Banks give them away, plumbers print their logos on them, and back to school lists still include them. Ballpoint pens are easy to use and convenient. But did you know how ballpoint pens changed handwriting?
Before inexpensive ball point pens became available in the late 1950s, people regularly used fountain pens. They require very little pressure to apply ink to paper. In fact, their chief benefit is the smooth flow of ink and the glide of the pen. Because of this, they’re ideal for cursive writing.
The downside of fountain pens is that they leaked. The ink was thin and didn’t dry quickly, which resulted in smears if the writer wasn’t careful. The ink just kept flowing, so the pen had to be physically raised from the paper to stop. Because of this, drips and blobs marring the paper as they fell from the pen tip were an issue. If you spilled water on a document written with ordinary fountain pen ink, the writing would wash away.
In recent years, writing with a fountain pen has become popular again. Those interested in developing elegant penmanship or writing in journals use them. People interested in the arts of calligraphy and lettering find the choice of ink colors and selection of nibs attractive for artistic expression.
Ballpoints Use a Different Method
Where a fountain pen delivers ink from a reservoir through a nib with gravity and capillary action, ball points use a different method. As the name implies, there’s a small steel ball in the tip of a ball point pen. It rolls around, coating itself in ink thicker a fountain pen’s ink.
Ballpoints can write in any direction. They require more pressure to apply ink to paper than a fountain pen. They don’t drip if you lift them off the paper. You don’t need to use an inkwell or blotter. The ink dries quickly, and the ball in the tip prevents air from entering and drying out the pen.
Ballpoints changed handwriting because the pen requires more pressure to write with than a fountain pen. Ballpoint pens made it easier to separate letters on the page. As a result, connected cursive writing declined. Ballpoints took over in the mid-20th century because they were inexpensive and highly portable.

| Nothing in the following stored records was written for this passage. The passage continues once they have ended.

Relaxed structures from a DFT study of these cases:
- trihydrido(trimethylamine)aluminium adsorbed on methylated amorphous SiO2 (a model of SiOCH), with 2.8 Si-CH3 and 1.4 OH per nm²
- the reaction O-H* + AlH3(NMe3) → O-AlH2(NMe3)* + H2 (AlH3(NMe3) = trihydrido(trimethylamine)aluminium) on methylated amorphous SiO2 (a model of SiOCH), with 2.8 Si-CH3 and 1.4 OH per nm²
- the reaction AlH3(NMe3) → AlH3* + NMe3 (AlH3(NMe3) = trihydrido(trimethylamine)aluminium) on methylated amorphous SiO2 (a model of SiOCH), with 2.8 Si-CH3 and 1.4 OH per nm²

They can include metastable forms and reference structures, such as a clean host or a free molecule. Learned potentials proposed many of the starting structures, and made any amorphous part.

A slab (AlC7H32NO56Si29), relaxed in r2SCAN+rVV10 with the first 34 atoms held:
126
Lattice="12.0481 0 0 -0.1842 12.0409 0 0 0 30" pbc="T T F"
H 6.495 8.504 6
H 1.397 2.37 6.221
H 5.891 4.253 6.189
H 11.44 11.547 6.236
O 0.269 11.59 6.618
O 0.771 2.226 6.933
O 8.161 3.645 7.092
H 10.634 4.226 7.212
Si 6.606 3.958 7.436
Si 6.571 8.685 7.449
Si 0.771 0.764 7.654
O 7.192 10.182 7.744
H 2.94 4.14 7.884
Si 9.444 3.98 8.027
O 5.941 2.668 8.148
O 7.549 7.546 8.092
O 5.076 8.57 8.086
O 2.237 0.405 8.21
O 6.488 5.182 8.481
O 9.145 0.083 8.704
O 11.695 0.874 8.784
O 9.067 5.368 8.81
O 3.884 10.753 8.875
O 9.703 2.679 8.951
Si 7.654 6.183 8.968
Si 7.948 10.878 9
Si 3.326 0.06 9.346
Si 10.2 1.178 9.301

Sometimes it seems that everything, including writing, has gone entirely digital. But with the renewed interest in analog writing spurred by a burgeoning community of fountain pen enthusiasts, ballpoint pens have evolved. With their close cousin, the rollerball pen, ballpoints now come in elegant styles with grip-friendly barrels. The barrels address complaints of cramping due to the increased pressure required. These premium pens provide all the benefits of the ballpoint, along with the panache associated with fountain pens.